Hi all! I'm starting a new article series here. This one is going to be about Unix utilities that you should know about. The articles will discuss one Unix program at a time. I'll try to write a good introduction to the tool and give as many examples as I can think of.
The first post in this series is going to be about a not so well known but super powerful Unix program called Pipe Viewer or pv for short. Pipe viewer is a terminal-based tool for monitoring the progress of data through a pipeline.
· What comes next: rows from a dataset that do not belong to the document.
Within r²SCAN, a tin-for-phosphorus substitution (site 5 of 5) in Ga5InP5As (space group Cm, No. 8) (1-in-15 replacement) is found to have a calculated widest gap near the Fermi level of 0.301 eV and a calculated gap between filled and empty levels of 0.000 eV.
NH4At (space group P-43m, No. 215) was studied in DD-RSH-CAM, where its calculated widest gap near the Fermi level equals 4.351 eV and its calculated gap between filled and empty levels equals 4.351 eV.
Within HSE06, BSi2P (space group I-42d, No. 122) is found to have a calculated widest gap near the Fermi level of 0.938 eV and a calculated gap between filled and empty levels of 0.938 eV.
Within HSE06, LuLiTe2 (space group P-3m1, No. 164) is found to have a calculated widest gap near the Fermi level of 1.694 eV and a calculated gap between filled and empty levels of 1.694 eV.
Within HISS, a 2D sheet of Mo3W2S2Se8 is found to have a calculated widest gap near the Fermi level of 2.062 eV and a calculated gap between filled and empty levels of 2.062 eV.
An arsenic-for-oxygen substitution in AgNCO (space group P2_1/m, No. 11) (1-in-8 replacement) was studied in r2SCAN+D3(BJ), where its calculated widest gap near the Fermi level equals 1.762 eV and its calculated gap between filled and empty levels equals 0.368 eV.
A neutral vacancy on the magnesium sublattice (site 1 of 2) in Cd3Mg2S5 (space group R3m, No. 160) (30-atom supercell) was studied in r²SCAN, where its calculated widest gap near the Fermi level equals 2.075 eV and its calculated gap between filled and empty levels equals 0.000 eV.
Within HSE06, a molybdenum-for-copper substitution in rhombohedral beta-CuCNS (1-in-8 replacement) (remark: doubtful: the run may have ended in a false, metastable or unconverged electronic or spin state) is found to have a calculated widest gap near the Fermi level of 0.726 eV and a calculated gap between filled and empty levels of 0.000 eV. In the lab, CuCNS (β, R3m) shows an optical gap of 3.6 eV (p-type, absorption edge at 345 nm, diffuse reflectance).
Within r2SCAN+rVV10, an indium-for-silicon substitution in tristrontium silicate (Sr3SiO5) (space group P4/ncc, No. 130) (1-in-4 replacement) is found to have a calculated widest gap near the Fermi level of 3.966 eV and a calculated gap between filled and empty levels of 0.000 eV.
Sb substituting for Te (next to 3 Be and 1 Zn) in BeZnTe2 (space group Pmn21) (1 in 16) was studied in HSE06, where its calculated widest gap near the Fermi level equals 2.459 eV and its calculated gap between filled and empty levels equals 0.000 eV.
A neutral calcium-on-tungsten antisite in WCaSr2N4 (space group Pmn2_1, No. 31) (32-atom supercell) was studied in AM05 (remark: doubtful), where its calculated widest gap near the Fermi level equals 2.098 eV.
Within MS0, Zn substituting for Bi (site 3 of 3) in Bi3InS6 (space group Cm) (1 in 9) (remark: doubtful: the moment doesn't fit the electron count, so bands are partly filled on this k-mesh) is found to have a calculated widest gap near the Fermi level of 1.218 eV and a calculated gap between filled and empty levels of 0.000 eV.
Within HSE06, a neutral vacancy on the gallium sublattice (site 5 of 6) in Ga2PSb (space group P1, No. 1) (24-atom supercell) is found to have a calculated widest gap near the Fermi level of 0.457 eV and a calculated gap between filled and empty levels of 0.000 eV.
A hafnium-for-copper substitution in stannite CZGSe (space group I-42m, No. 121) (1-in-8 replacement) was studied in HSE06 (remark: doubtful), where its calculated widest gap near the Fermi level equals 0.271 eV. As measured, undoped Cu2ZnGeSe4 (phase not stated) has a band gap of 1.63 eV (direct).
Within LDA, InKGe2O6 (space group C2/c, No. 15) is found to have a calculated widest gap near the Fermi level of 2.515 eV and a calculated gap between filled and empty levels of 2.515 eV.
Within HSE06, SnCdPb3S5 (space group Cm, No. 8) is found to have a calculated widest gap near the Fermi level of 0.825 eV and a calculated gap between filled and empty levels of 0.825 eV.
Within HSE12s, a niobium-for-vanadium substitution in gallium vanadate (GaVO4) (space group Cmcm, No. 63) (1-in-6 replacement) is found to have a calculated widest gap near the Fermi level of 5.387 eV and a calculated gap between filled and empty levels of 5.387 eV.
Within r2SCAN+D3(BJ)-ATM, a sodium-for-strontium substitution in RhScSr3O6 (space group R-3c, No. 167) (1-in-12 replacement) is found to have a calculated widest gap near the Fermi level of 2.657 eV and a calculated gap between filled and empty levels of 0.000 eV.
Ag substituting for W in wolframite-type MgWO4 (space group P2/c) (1 in 4) was studied in DSH (remark: doubtful), where its calculated widest gap near the Fermi level equals 2.597 eV. In experiments on undoped MgWO4 (wolframite, P2/c), the band gap is 4.06 eV (direct, optical absorption).
A neutral F interstitial in Ba2H3I (space group P-3m1) (24-atom cell) was studied in r2SCAN+D3(BJ), where its calculated widest gap near the Fermi level equals 1.119 eV and its calculated gap between filled and empty levels equals 0.989 eV.
Within r2SCAN0, a nickel-for-copper substitution (site 2 of 2) in mohite (dicopper tin trisulfide) (1-in-12 replacement) is found to have a calculated widest gap near the Fermi level of 1.624 eV, a calculated gap between filled and empty levels of 1.624 eV, a net spin moment of the cell of 1 μB and a largest spin moment on one atom of 0.978 μB.
A cadmium-for-cobalt substitution (site 2 of 2) in cobalt pyroborate (Co2B2O5) (space group P-1, No. 2) (1-in-8 replacement) was studied in HSE06, where its calculated widest gap near the Fermi level equals 4.356 eV, its calculated gap between filled and empty levels equals 4.356 eV, its net spin moment of the cell equals 21 μB and its largest spin moment on one atom equals 2.718 μB.
A bismuth-for-copper substitution (4-fold site) in dolerophanite (Cu2SO5) (25% Bi doping) was studied in HSE06 (remark: doubtful), where its calculated widest gap near the Fermi level equals 1.668 eV.
Within HSE03+SOC, LiCNS (space group Pnma) is found to have a calculated widest gap near the Fermi level of 4.582 eV and a calculated gap between filled and empty levels of 4.582 eV.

It can be inserted into any normal pipeline between two processes to give a visual indication of how quickly the data is passing through, how long it has taken, how near to completion it is, and an estimate of how long it will be until completion.
Pipe viewer is written by Andrew Wood, an experienced Unix sysadmin. The homepage of pv utility is here: pv utility.
If you feel like you are interested in this stuff, I suggest that you subscribe to my rss feed to receive my future posts automatically.
How to use pv?
Let's start with some really easy examples and progress to more complicated ones.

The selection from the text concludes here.